Assigned task: Among the entries below, find every line that contains the string "computed", then copy it.

Input data:
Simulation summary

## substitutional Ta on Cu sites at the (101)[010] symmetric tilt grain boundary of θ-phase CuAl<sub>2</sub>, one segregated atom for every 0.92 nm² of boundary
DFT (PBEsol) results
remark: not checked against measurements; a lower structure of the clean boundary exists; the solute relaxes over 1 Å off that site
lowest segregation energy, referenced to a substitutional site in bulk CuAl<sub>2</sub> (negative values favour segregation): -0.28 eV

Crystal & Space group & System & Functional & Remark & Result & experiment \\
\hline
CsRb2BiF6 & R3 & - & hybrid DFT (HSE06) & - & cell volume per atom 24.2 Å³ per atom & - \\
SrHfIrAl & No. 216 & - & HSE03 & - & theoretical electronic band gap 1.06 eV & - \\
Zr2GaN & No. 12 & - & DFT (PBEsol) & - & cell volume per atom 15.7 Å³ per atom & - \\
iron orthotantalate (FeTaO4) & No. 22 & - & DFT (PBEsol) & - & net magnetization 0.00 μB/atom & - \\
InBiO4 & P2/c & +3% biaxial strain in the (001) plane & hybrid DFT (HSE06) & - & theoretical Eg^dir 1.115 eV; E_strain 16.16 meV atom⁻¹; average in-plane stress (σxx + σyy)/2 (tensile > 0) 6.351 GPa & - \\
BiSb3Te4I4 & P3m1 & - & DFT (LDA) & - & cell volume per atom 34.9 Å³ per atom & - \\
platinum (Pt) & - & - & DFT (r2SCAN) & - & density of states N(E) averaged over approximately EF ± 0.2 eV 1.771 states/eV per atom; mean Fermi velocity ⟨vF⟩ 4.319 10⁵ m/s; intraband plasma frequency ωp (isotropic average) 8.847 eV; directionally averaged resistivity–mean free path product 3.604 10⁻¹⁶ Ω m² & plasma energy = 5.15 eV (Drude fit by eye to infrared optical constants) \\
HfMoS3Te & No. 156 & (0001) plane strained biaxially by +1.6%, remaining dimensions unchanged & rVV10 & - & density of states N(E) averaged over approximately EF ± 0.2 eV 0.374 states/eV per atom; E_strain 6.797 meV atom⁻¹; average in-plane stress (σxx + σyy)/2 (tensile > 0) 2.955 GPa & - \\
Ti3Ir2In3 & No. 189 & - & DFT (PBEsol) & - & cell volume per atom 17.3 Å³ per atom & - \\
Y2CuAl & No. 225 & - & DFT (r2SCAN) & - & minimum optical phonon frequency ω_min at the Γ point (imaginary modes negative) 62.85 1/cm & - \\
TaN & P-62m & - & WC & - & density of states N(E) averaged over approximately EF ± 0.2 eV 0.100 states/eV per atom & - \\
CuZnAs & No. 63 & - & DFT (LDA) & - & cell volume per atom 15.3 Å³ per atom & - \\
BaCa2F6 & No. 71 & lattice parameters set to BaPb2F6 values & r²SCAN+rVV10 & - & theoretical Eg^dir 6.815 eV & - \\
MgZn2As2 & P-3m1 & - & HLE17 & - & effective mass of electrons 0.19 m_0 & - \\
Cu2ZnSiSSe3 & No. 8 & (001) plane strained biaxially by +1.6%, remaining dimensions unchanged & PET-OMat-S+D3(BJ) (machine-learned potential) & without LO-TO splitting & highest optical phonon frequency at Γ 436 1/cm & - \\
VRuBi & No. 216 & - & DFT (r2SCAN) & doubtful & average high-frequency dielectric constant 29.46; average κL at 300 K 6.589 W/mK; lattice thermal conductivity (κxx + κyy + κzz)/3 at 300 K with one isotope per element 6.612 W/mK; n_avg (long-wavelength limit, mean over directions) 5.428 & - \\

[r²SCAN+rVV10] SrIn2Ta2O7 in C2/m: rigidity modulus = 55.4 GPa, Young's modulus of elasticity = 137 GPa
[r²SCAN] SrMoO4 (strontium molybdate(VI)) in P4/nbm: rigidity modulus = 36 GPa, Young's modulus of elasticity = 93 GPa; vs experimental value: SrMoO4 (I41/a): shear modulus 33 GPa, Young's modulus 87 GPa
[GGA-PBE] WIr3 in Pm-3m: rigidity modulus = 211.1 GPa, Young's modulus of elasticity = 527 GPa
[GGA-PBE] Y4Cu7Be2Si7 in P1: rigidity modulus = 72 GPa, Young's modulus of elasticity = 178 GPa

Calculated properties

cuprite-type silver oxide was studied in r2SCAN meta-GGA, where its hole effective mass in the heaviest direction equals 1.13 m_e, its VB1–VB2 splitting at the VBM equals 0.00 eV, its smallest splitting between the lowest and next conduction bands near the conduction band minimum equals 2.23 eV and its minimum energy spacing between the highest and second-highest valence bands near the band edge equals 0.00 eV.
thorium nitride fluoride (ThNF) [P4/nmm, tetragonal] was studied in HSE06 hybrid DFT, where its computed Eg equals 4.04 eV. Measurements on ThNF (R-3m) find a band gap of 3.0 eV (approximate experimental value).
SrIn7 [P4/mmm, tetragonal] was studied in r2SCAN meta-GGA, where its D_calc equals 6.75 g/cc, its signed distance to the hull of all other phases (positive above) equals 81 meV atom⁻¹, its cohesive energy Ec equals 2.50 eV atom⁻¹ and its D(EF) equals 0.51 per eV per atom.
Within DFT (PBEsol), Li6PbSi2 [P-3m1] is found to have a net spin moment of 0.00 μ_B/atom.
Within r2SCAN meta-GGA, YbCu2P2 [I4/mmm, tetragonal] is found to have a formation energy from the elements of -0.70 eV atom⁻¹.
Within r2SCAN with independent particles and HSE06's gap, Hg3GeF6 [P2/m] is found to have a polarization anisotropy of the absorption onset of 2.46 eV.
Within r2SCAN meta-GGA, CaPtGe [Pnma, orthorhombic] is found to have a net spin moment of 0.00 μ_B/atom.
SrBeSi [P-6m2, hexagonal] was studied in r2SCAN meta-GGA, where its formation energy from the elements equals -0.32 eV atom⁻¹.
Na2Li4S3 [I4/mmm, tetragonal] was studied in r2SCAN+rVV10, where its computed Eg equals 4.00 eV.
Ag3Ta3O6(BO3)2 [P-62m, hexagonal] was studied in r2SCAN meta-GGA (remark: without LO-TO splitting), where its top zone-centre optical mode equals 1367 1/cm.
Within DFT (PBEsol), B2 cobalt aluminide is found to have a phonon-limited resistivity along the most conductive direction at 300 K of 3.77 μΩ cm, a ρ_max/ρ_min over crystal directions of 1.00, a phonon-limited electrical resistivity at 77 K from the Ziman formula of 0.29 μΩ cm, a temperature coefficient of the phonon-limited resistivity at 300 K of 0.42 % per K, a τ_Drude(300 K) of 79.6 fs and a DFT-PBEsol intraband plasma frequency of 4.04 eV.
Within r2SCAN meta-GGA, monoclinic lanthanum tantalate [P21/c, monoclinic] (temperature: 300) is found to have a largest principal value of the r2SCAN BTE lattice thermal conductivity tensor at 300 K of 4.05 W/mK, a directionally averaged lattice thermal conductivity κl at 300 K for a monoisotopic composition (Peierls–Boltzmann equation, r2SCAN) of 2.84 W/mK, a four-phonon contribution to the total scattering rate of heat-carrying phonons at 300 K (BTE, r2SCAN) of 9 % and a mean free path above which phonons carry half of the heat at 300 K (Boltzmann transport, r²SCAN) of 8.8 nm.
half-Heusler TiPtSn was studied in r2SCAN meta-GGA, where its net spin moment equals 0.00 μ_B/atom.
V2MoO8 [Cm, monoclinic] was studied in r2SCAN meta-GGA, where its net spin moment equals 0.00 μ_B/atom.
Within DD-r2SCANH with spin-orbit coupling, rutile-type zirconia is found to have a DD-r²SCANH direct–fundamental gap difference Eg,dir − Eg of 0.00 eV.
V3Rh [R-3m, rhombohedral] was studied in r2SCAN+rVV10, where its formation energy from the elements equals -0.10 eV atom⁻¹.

The completed task:
thorium nitride fluoride (ThNF) [P4/nmm, tetragonal] was studied in HSE06 hybrid DFT, where its computed Eg equals 4.04 eV. Measurements on ThNF (R-3m) find a band gap of 3.0 eV (approximate experimental value).
Na2Li4S3 [I4/mmm, tetragonal] was studied in r2SCAN+rVV10, where its computed Eg equals 4.00 eV.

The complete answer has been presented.